When “Girls” debuted on HBO in 2012, the show filled a hole in the media: a realistic portrayal of young people in New York City. Before, there was “Sex and the City,” a show about successful women, established in their careers, looking for romance; and “Gossip Girl,” about the drama of trust fund teens on Manhattan’s Upper East Side. To viewers, the women on these shows were certainly #goals; there was no wardrobe more strongly coveted than Carrie Bradshaw’s, no love affair more worshipped than Blair Waldorf and Chuck Bass’s. They were glamorous and fun, their problems always fixed with a mimosa and a new pair of Louboutins. And they were totally unrealistic.
“Girls,” the semi-autobiographical brainchild of Lena Dunham (“Tiny Furniture”), tells a much less glamorized story of young women trying to make it in the Big Apple. Hannah (Dunham), Marnie (Allison Williams, “Peter Pan Live!”), Jessa (Jemima Kirke, “Tiny Furniture”) and Shoshanna (Zosia Mamet, “The Kids Are Alright”) live as dysfunctional 20-somethings, navigating unpaid internships, disheveled apartments, college classes and awkward hook-ups.

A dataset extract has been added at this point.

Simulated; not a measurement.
{"formula": "Zr2PdSb3", "space_group": "P-4m2", "property": "Mössbauer parameters", "of": {"nucleus": "121Sb"}, "method": {"name": "r²SCAN", "program": "dft", "known_error": "In our tests its isomer shifts missed 16 measured ones by 0.5 mm/s on average, and its quadrupole couplings missed 83 measured ones of various elements, three of them Sb's, by 10% in the median."}, "notes": ["The parameters are for atoms at rest. Velocities are for the γ ray of 37.13 keV. The coupling is eQVzz, for the ground level's tabulated quadrupole moment Q of −543 mb (Stone, IAEA, INDC(NDS)-0833, 2021). A site's number counts its element's sites in the structure's order.", "The isomer shift is against InSb, from the density at the nucleus by a straight line that is fitted to the measured shifts of 16 sites. In our tests that line put InSb itself at +0.47 mm/s, and not at zero. How well it ranks similar crystals hasn't been tested.", "Spin–orbit coupling is left out, which can move the gradients at and beside Sb. In our tests it moved some heavy elements' by next to nothing, and Bi's in Bi₂Se₃ by over half."], "structure": {"cell": {"a": 3.949, "c": 8.665}, "sites": [["Zr", "2g", 0, 0.5, 0.2622], ["Pd", "1a", 0, 0, 0], ["Sb", "1b", 0.5, 0.5, 0], ["Sb", "2g", 0, 0.5, 0.6195]], "relaxed_in": "r²SCAN", "starting_structure": "a calculated one from the Materials Project"}, "values": {"sites": {"Sb1": {"isomer_shift_mm_per_s": 1.02, "quadrupole_coupling_mm_per_s": 8.23, "Vzz_1e21_V_per_m2": -18.8, "asymmetry": 0, "Vzz_axis": "along c"}, "Sb2": {"isomer_shift_mm_per_s": 0.41, "quadrupole_coupling_mm_per_s": -2.6, "Vzz_1e21_V_per_m2": 5.94, "asymmetry": 0.74, "Vzz_axis": "along c (towards a neighbouring Zr)"}}, "mean_isomer_shift_mm_per_s": 0.61}, "ground_state": {"method": "r²SCAN", "program": "dft", "energy_above_hull_meV_per_atom": 87, "magnetic_order": "none"}, "notes_on_the_results": {"notes": ["By Löwdin's projections, Sb1's valence shell holds 1.58 s and 3.58 p electrons, of which the p orbital along the axis of Vzz holds 1.28 electrons, and the two across it 1.15 each on average; Sb2's valence shell holds 1.61 s and 3.60 p electrons, of which the p orbital along the axis of Vzz holds 1.18 electrons, and the two across it 1.21 each on average. These counts move charge from anions to cations, so they compare only between sites with like neighbours, and to about 0.03 electron. In our tests an imbalance of under 0.2 electron followed the gradient poorly. In a few test crystals an s electron was worth about −19 mm/s of shift, and a p electron +1."]}, "run_times": {"this_property": ["r²SCAN single point with electric field gradients (6 atoms, 2,904 k-points): 14 s on 16 vCPUs (AMD EPYC).", "r²SCAN single point with electric field gradients (6 atoms, 1,280 k-points): 24 s on 4 vCPUs (AMD EPYC).", "r²SCAN single point (6 atoms, 648 k-points): 14 s on 4 vCPUs (AMD EPYC).", "Together these used 6.3 vCPU-minutes."]}}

The girls of “Girls” are cringingly narcissistic, needy and often self-destructive in their personal and professional lives — and while we try hard not to, we see our own millennial selves in them. Or, better yet, we know a self-absorbed Hannah, a micromanaging Marnie, an annoyingly aloof Jessa. Despite the show’s serious flaws — there isn’t a single person of color in the core cast, for instance — the series’s ugly familiarity, the raw and unfiltered misadventures, has kept an audience coming back for five seasons.

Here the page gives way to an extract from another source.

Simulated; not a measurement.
{"formula": "Sc2RuAuC", "space_group": "P4/mmm", "property": "orbital make-up of the electronic states", "method": {"name": "r²SCAN, with Löwdin's projections of the states", "program": "our DFT code", "known_error": "In our tests on 61 crystals, our DFT code and VASP agreed within 0.05 eV on a centre and 1 point on a share nine times in ten, but another choice of orbitals often changes a share by 10 to 60% of itself, and typically moves a centre by 0.1 eV, or by 0.3 for an early metal's d and 0.7 for a metal's p."}, "notes": ["Our DFT code projects the states on free atoms' orbitals, made orthogonal by Löwdin's method, and our own script averages over energy, so counts and shares are approximate.", "A shell's centre is the mean energy of the middle 80% of its filled states, over all its element's atoms, and its marks are the means around their 10% and 90% points. Its count includes its share of the bonds, so a formally empty shell has one too.", "Energies are from the Fermi level, and states are counted down to −12 eV, or −17 for Sc 3d and C 2p. A shell may have gaps between its marks, so its centre is a mean and needn't be a level. Weight in a distant band can pull a mark far out, and the centre too.", "Densities of states are of both spins, and are converged to about 5%, except beside narrow peaks and in dips. Those at the Fermi level are averaged over about 0.1 eV, so beside a steep edge they take in its tail.", "The rest of the states lies in shells that aren't named, such as most elements' outer s, or in no orbital, as between the atoms. Most metals' empty p shells aren't projected on, so their neighbours' counts and shares take in part of that weight.", "The d shell of Sc is wide enough to take in part of the neighbours' states, so its weight in the filled states and at the Fermi level can be too high.", "These states are calculated without spin–orbit coupling, which would split Au 5d."], "structure": {"cell": {"a": 4.544, "c": 3.868}, "sites": [["Sc", "2e", 0, 0.5, 0.5], ["Ru", "1a", 0, 0, 0], ["Au", "1c", 0.5, 0.5, 0], ["C", "1b", 0, 0, 0.5]], "relaxed_in": "r²SCAN", "starting_structure": "a calculated one from the Alexandria database"}, "values": {"filled_shells": {"Sc 3d": {"electrons_per_atom": 1.8, "centre_eV": -2.49, "lower_mark_eV": -6.3, "upper_mark_eV": -0.3}, "Ru 4d": {"electrons_per_atom": 7.1, "centre_eV": -2.6, "lower_mark_eV": -5.4, "upper_mark_eV": -0.9}, "Au 5d": {"electrons_per_atom": 9.6, "centre_eV": -4.73, "lower_mark_eV": -5.2, "upper_mark_eV": -3.7}, "C 2p": {"electrons_per_atom": 3.4, "centre_eV": -3.8, "lower_mark_eV": -5.9, "upper_mark_eV": -1.2}}, "states_at_the_fermi_level_per_eV_per_atom": 0.58, "mean_states_per_eV_per_atom_in_ranges_from_the_fermi_level": {"−1.5 to 0 eV": 0.61, "−0.3 to 0 eV": 0.56, "0 to 0.3 eV": 0.4, "0 to 1.5 eV": 0.55}, "shares_at_the_fermi_level_percent": {"Sc 3d": 39, "Ru 4d": 28, "C 2p": 8, "Au 5d": 7, "the rest": 18}, "states_at_the_fermi_level_per_eV_per_atom_of_its_element": {"Sc 3d": 0.56, "Ru 4d": 0.81, "Au 5d": 0.22, "C 2p": 0.23}}, "ground_state": {"method": "r²SCAN", "program": "our DFT code", "energy_above_hull_meV_per_atom": 39, "magnetic_order": "none"}, "notes_on_the_results": {"notes": ["Within 1.5 eV of the Fermi level the density of states, per eV and atom and averaged over about 0.1 eV, is highest (1.11) at the lower end of that range. Within 1.5 eV of the Fermi level it is lowest (0.24) at +0.40 eV."]}, "run_times": {"this_property": ["Our DFT code, r²SCAN single point with density of states (5 atoms, 576 k-points, 3,825-point k-mesh for the density of states): 26 s on 4 vCPUs (AMD EPYC)."]}}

But there’s a shift in season five: “Girls,” believe it or not, seems to be growing up. Since Lena Dunham announced in January that the show will end after six seasons, some closure is inevitable — as it’s still a scripted series, albeit a more realistic one, the girls need to find solidity (in life, jobs, relationships, etc.) by the show’s finale.
For Marnie, adulthood is coming in hot — maybe a little too hot. Season five opens with Marnie standing before a window in an upstate New York cottage, dressed in full nude Spanx, glaring down at the preparations for her outdoor wedding.
Turns out, she and her singing partner Desi (Ebon Moss-Bachrach, “The Lake House”) have decided to marry after all, even though he’s a grade-A jerkface. But then again, it’s hard to feel sympathy for Marnie, who fails miserably at keeping her inner bridezilla under wraps. Though she insists on being a breezy bride — she tells Bebe (Bridget Everett, “Trainwreck”), the makeup artist, that she wants an artsy wedding that still reflects her heritage as a “white Christian woman” — Marnie would rather die than have a hairpin out of place.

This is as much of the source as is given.